*TASK DESCRIPTION*.
Where the string "harmonic" appears in a line of the data, show that line.

*MATERIAL PROVIDED*.
═══

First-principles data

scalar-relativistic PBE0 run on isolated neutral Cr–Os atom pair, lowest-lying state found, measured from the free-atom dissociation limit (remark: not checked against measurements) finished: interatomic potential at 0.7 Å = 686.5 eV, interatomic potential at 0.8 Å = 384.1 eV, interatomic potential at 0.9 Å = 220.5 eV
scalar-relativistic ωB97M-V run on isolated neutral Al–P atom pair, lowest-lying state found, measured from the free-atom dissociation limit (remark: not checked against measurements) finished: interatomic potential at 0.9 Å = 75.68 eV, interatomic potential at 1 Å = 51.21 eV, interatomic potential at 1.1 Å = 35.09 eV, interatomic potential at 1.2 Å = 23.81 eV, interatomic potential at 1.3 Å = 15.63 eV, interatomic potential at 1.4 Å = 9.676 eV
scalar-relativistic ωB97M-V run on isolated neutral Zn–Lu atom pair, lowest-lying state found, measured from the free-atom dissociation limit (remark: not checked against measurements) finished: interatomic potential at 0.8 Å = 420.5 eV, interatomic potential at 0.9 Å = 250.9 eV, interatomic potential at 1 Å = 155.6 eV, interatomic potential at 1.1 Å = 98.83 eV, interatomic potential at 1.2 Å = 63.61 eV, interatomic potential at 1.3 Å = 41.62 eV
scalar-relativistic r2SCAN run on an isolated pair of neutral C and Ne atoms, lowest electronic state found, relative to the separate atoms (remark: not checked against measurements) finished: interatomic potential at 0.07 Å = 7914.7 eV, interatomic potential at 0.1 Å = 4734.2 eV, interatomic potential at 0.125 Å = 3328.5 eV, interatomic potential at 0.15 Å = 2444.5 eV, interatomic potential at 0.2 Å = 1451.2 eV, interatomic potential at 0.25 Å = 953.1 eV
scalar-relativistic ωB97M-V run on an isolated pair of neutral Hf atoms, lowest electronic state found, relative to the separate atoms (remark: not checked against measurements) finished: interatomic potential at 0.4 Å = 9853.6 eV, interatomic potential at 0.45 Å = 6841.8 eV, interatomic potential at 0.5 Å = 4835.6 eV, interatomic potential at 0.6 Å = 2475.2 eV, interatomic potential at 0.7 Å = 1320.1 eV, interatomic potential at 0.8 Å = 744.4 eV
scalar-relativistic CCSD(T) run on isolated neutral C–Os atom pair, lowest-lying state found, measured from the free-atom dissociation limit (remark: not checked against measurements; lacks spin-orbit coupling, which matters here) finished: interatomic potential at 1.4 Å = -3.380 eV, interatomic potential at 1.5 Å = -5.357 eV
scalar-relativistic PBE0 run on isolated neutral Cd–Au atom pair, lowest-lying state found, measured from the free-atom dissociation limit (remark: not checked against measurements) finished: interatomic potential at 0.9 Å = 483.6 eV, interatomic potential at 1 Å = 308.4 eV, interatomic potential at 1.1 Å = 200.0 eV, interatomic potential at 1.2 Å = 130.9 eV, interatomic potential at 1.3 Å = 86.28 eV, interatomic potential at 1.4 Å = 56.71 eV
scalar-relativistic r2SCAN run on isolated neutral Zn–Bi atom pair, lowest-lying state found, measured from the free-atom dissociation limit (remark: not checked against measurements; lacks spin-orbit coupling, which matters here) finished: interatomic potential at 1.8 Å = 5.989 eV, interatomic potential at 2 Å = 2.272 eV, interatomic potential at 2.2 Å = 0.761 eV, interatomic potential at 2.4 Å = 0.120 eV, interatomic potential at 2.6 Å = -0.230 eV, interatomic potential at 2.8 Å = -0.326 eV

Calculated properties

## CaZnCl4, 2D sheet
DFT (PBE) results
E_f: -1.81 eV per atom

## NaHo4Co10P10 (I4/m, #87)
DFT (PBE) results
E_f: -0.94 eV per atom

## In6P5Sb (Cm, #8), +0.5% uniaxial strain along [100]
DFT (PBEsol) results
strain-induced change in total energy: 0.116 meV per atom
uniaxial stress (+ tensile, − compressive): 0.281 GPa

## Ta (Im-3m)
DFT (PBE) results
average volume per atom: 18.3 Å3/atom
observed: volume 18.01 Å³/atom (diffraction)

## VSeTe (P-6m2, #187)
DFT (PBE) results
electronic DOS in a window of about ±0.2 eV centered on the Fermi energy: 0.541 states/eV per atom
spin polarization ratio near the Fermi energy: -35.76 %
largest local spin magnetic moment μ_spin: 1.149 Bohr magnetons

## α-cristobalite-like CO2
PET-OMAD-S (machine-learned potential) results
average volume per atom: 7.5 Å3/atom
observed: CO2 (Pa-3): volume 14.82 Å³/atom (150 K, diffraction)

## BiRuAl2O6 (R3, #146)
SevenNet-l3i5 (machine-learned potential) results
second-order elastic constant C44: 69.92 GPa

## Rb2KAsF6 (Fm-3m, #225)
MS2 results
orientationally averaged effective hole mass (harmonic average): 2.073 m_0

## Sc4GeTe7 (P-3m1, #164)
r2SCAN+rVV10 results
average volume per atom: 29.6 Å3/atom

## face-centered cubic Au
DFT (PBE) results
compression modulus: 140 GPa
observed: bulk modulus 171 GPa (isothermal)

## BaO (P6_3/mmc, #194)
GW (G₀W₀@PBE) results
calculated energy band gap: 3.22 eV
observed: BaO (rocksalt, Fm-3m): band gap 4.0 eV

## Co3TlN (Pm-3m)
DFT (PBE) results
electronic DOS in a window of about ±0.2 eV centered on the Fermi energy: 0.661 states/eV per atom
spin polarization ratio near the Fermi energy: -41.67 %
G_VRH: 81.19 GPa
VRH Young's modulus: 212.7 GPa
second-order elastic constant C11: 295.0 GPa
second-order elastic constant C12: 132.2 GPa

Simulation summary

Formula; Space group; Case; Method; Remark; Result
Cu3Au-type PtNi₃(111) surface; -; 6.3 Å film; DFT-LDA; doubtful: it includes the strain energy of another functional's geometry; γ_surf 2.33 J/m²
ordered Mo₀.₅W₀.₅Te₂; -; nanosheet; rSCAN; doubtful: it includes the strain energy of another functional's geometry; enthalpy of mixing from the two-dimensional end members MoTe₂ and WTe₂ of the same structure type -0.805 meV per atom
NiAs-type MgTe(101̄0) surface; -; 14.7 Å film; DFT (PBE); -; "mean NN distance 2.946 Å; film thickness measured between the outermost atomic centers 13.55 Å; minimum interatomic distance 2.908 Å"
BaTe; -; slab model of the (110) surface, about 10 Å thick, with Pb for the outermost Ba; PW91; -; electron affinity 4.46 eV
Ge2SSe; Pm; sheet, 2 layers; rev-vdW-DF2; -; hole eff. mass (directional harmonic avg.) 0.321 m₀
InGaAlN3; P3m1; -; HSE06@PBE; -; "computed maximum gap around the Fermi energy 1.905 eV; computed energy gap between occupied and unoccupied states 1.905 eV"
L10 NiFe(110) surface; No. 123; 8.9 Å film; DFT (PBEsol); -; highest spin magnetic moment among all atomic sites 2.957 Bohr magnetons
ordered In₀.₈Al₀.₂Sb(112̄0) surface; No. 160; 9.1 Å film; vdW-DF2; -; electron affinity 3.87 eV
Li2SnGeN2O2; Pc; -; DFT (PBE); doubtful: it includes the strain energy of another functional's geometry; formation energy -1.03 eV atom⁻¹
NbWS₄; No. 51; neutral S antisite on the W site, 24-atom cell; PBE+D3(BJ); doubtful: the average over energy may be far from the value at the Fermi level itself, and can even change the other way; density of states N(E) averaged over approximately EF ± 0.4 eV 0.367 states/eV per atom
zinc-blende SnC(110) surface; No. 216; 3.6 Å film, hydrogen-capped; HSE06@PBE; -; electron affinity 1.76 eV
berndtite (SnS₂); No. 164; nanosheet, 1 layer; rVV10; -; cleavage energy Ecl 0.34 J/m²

═══

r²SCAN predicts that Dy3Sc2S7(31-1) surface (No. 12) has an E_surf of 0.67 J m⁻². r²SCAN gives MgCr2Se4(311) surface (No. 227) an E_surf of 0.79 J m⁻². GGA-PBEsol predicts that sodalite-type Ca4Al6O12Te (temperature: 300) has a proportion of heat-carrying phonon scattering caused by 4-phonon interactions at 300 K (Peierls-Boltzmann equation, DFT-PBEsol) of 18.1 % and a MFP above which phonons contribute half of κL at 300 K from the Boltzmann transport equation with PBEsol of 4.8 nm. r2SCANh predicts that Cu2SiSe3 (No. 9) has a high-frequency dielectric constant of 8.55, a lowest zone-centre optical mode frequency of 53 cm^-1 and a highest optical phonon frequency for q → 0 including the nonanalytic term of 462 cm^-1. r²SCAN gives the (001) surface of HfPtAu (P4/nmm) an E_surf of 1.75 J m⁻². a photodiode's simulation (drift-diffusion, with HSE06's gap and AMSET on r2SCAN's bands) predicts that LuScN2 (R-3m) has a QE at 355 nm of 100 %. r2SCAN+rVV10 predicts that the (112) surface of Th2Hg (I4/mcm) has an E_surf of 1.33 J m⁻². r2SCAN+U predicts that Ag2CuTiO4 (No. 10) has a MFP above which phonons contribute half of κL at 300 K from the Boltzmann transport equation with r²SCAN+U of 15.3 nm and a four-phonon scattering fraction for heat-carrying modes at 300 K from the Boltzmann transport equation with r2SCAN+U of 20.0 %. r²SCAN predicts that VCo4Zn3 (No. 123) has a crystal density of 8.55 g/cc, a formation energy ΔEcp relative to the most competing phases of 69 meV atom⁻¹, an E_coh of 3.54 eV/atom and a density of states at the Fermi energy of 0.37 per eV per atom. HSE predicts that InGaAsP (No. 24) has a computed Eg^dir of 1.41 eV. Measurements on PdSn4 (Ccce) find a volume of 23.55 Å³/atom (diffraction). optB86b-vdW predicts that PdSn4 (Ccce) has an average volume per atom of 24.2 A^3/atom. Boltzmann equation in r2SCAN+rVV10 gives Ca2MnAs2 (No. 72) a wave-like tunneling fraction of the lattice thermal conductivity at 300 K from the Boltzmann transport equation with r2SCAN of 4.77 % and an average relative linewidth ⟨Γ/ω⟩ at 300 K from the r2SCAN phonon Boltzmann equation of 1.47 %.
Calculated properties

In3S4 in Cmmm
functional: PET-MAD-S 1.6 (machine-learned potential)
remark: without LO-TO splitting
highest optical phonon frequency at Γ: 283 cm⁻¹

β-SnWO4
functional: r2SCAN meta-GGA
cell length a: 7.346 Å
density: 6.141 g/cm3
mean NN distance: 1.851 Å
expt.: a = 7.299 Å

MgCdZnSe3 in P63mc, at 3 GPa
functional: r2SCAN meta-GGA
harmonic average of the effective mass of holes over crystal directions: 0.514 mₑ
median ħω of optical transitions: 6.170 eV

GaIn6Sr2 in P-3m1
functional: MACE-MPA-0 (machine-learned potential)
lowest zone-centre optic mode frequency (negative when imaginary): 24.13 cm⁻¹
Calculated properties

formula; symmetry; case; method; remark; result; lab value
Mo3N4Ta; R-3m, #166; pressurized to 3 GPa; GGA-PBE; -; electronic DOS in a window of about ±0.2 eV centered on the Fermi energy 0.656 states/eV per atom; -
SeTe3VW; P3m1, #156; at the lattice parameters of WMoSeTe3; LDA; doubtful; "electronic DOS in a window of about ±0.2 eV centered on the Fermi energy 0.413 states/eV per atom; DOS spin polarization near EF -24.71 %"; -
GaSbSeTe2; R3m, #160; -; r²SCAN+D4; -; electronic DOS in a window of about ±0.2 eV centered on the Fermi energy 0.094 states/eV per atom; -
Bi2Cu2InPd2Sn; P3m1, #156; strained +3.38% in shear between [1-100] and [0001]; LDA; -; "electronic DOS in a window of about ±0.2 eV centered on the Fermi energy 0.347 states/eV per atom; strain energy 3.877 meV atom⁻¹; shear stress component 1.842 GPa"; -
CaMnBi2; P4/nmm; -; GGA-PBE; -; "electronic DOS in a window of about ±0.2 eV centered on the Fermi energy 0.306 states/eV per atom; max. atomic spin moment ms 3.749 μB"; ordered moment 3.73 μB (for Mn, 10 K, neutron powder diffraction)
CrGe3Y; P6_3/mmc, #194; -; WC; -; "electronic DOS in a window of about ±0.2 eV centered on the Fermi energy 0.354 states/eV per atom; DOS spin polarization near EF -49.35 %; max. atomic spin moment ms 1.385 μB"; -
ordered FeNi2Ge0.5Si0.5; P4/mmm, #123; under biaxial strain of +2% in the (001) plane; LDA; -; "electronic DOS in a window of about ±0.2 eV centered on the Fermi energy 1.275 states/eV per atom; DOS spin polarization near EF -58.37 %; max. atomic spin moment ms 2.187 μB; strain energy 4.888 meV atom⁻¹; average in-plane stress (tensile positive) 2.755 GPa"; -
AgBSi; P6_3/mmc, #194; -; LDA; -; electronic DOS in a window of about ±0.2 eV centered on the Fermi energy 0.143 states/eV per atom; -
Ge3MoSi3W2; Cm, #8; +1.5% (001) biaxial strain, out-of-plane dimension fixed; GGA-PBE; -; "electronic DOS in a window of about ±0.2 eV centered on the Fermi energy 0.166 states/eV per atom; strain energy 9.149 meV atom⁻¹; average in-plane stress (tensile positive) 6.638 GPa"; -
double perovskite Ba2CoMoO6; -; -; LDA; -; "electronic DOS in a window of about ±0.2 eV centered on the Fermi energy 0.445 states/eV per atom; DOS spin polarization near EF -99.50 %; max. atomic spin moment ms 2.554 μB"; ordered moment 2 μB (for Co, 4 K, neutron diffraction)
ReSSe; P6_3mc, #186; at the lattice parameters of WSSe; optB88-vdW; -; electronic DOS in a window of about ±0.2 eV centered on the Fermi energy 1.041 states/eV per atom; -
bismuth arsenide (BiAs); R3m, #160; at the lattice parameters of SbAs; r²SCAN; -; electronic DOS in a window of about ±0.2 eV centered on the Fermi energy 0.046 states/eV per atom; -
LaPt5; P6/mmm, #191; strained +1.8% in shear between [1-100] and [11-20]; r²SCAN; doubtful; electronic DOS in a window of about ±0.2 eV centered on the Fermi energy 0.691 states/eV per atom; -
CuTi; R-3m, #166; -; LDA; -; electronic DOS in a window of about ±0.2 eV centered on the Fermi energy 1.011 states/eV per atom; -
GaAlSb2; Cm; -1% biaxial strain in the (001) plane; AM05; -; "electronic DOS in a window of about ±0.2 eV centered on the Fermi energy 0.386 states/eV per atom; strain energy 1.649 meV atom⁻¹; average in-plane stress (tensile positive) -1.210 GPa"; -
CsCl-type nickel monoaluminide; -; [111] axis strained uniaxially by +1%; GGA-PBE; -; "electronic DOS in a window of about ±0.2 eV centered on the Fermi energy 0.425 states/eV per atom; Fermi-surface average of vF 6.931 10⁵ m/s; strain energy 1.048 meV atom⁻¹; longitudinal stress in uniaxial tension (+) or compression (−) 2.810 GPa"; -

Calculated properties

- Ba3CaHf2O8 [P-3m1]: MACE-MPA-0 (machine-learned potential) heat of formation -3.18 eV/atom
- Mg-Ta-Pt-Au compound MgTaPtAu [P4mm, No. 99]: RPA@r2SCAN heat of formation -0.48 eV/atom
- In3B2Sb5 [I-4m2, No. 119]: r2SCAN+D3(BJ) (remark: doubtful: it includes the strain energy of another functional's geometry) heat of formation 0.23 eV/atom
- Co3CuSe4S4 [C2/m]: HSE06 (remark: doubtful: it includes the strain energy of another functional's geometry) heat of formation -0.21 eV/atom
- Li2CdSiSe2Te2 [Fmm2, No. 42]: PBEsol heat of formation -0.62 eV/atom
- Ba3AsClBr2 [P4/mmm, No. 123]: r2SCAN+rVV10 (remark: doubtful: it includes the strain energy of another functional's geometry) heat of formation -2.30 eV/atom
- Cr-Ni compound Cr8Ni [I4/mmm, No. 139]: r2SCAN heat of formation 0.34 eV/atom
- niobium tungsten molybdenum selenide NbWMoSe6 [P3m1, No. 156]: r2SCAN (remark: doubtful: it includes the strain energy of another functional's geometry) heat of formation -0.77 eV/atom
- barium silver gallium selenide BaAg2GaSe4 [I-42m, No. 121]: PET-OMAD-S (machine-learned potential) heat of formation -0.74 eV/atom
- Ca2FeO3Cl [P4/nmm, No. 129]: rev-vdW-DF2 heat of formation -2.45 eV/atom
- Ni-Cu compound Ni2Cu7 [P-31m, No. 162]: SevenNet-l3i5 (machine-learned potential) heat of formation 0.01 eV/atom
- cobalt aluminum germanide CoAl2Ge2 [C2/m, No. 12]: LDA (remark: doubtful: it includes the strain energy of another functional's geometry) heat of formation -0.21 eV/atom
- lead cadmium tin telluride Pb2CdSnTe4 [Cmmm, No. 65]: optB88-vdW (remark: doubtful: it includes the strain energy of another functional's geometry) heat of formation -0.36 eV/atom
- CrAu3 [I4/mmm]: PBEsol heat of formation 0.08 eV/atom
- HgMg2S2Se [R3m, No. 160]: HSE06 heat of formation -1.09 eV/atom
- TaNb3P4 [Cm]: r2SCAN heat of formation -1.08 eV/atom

═══

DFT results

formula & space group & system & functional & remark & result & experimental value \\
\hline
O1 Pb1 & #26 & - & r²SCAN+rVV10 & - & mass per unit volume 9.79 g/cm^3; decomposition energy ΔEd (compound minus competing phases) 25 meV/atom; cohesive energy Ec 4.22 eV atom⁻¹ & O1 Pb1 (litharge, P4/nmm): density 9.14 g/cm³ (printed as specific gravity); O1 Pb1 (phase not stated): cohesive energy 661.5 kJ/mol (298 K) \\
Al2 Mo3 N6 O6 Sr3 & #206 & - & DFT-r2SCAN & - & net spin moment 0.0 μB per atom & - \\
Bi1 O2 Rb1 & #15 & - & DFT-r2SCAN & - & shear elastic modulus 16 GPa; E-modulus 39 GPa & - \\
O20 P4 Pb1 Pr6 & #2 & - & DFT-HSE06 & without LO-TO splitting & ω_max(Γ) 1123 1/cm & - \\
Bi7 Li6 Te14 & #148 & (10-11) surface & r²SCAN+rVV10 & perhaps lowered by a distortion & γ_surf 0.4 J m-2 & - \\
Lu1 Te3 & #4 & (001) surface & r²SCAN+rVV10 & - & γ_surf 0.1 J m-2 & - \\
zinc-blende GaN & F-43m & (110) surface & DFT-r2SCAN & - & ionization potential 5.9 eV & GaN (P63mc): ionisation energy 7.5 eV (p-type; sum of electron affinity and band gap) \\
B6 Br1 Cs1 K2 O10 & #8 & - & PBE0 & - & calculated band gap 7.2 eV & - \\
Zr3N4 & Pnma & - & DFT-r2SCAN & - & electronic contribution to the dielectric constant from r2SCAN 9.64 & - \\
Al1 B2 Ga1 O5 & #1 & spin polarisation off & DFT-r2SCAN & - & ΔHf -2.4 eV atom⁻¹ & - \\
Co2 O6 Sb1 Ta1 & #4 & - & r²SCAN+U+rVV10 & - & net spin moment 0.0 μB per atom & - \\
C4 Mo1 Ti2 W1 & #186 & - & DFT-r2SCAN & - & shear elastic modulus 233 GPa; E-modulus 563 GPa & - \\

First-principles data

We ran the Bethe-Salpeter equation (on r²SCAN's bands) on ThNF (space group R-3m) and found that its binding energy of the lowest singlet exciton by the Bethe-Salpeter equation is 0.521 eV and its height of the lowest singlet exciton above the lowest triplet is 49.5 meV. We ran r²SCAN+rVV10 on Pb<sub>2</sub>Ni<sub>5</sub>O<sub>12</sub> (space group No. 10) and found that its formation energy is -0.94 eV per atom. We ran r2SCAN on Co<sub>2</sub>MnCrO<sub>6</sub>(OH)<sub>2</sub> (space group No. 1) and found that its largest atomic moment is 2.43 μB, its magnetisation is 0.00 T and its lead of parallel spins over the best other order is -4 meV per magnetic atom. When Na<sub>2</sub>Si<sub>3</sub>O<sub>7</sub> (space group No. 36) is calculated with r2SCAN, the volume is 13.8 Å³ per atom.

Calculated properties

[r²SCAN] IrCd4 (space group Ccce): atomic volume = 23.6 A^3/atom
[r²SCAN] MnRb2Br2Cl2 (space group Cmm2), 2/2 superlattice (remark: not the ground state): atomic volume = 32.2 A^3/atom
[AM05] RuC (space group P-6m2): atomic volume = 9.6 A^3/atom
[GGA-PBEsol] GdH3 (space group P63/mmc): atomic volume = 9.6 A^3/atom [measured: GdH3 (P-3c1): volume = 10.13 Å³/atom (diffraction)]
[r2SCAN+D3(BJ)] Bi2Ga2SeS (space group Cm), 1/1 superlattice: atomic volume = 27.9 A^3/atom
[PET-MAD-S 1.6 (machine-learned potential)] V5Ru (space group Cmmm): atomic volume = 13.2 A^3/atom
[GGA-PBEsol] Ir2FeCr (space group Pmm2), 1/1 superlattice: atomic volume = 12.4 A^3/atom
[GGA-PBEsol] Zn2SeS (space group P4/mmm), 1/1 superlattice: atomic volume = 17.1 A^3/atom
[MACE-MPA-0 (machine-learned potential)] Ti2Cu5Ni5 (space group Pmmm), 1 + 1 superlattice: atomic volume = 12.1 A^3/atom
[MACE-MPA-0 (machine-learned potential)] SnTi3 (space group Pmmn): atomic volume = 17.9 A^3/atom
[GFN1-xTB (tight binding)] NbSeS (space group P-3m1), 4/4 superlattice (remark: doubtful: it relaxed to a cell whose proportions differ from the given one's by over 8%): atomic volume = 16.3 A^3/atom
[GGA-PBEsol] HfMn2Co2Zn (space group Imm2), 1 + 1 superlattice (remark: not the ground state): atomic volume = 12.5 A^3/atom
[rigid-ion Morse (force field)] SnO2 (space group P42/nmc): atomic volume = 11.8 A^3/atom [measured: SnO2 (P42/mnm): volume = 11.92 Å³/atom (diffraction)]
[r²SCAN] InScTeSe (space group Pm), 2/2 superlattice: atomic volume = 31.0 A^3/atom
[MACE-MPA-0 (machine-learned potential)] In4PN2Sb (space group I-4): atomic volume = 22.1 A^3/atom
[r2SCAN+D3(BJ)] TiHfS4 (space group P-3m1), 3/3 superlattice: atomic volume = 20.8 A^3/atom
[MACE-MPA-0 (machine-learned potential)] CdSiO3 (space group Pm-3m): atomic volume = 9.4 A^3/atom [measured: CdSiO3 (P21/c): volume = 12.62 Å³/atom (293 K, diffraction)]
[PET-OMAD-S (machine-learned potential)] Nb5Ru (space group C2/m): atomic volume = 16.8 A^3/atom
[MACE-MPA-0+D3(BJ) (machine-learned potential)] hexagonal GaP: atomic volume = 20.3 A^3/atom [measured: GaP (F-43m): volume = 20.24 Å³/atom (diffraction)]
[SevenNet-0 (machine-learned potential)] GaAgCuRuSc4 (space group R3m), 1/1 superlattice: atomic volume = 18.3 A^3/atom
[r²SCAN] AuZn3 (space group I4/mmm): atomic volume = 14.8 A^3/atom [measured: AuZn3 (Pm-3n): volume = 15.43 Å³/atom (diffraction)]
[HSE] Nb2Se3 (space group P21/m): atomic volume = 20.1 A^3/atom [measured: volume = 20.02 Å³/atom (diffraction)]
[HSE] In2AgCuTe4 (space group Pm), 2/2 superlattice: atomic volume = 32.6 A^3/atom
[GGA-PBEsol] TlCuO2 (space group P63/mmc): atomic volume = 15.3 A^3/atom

═══

*EXERCISE ANSWER*.
orientationally averaged effective hole mass (harmonic average): 2.073 m_0
Ge2SSe; Pm; sheet, 2 layers; rev-vdW-DF2; -; hole eff. mass (directional harmonic avg.) 0.321 m₀
harmonic average of the effective mass of holes over crystal directions: 0.514 mₑ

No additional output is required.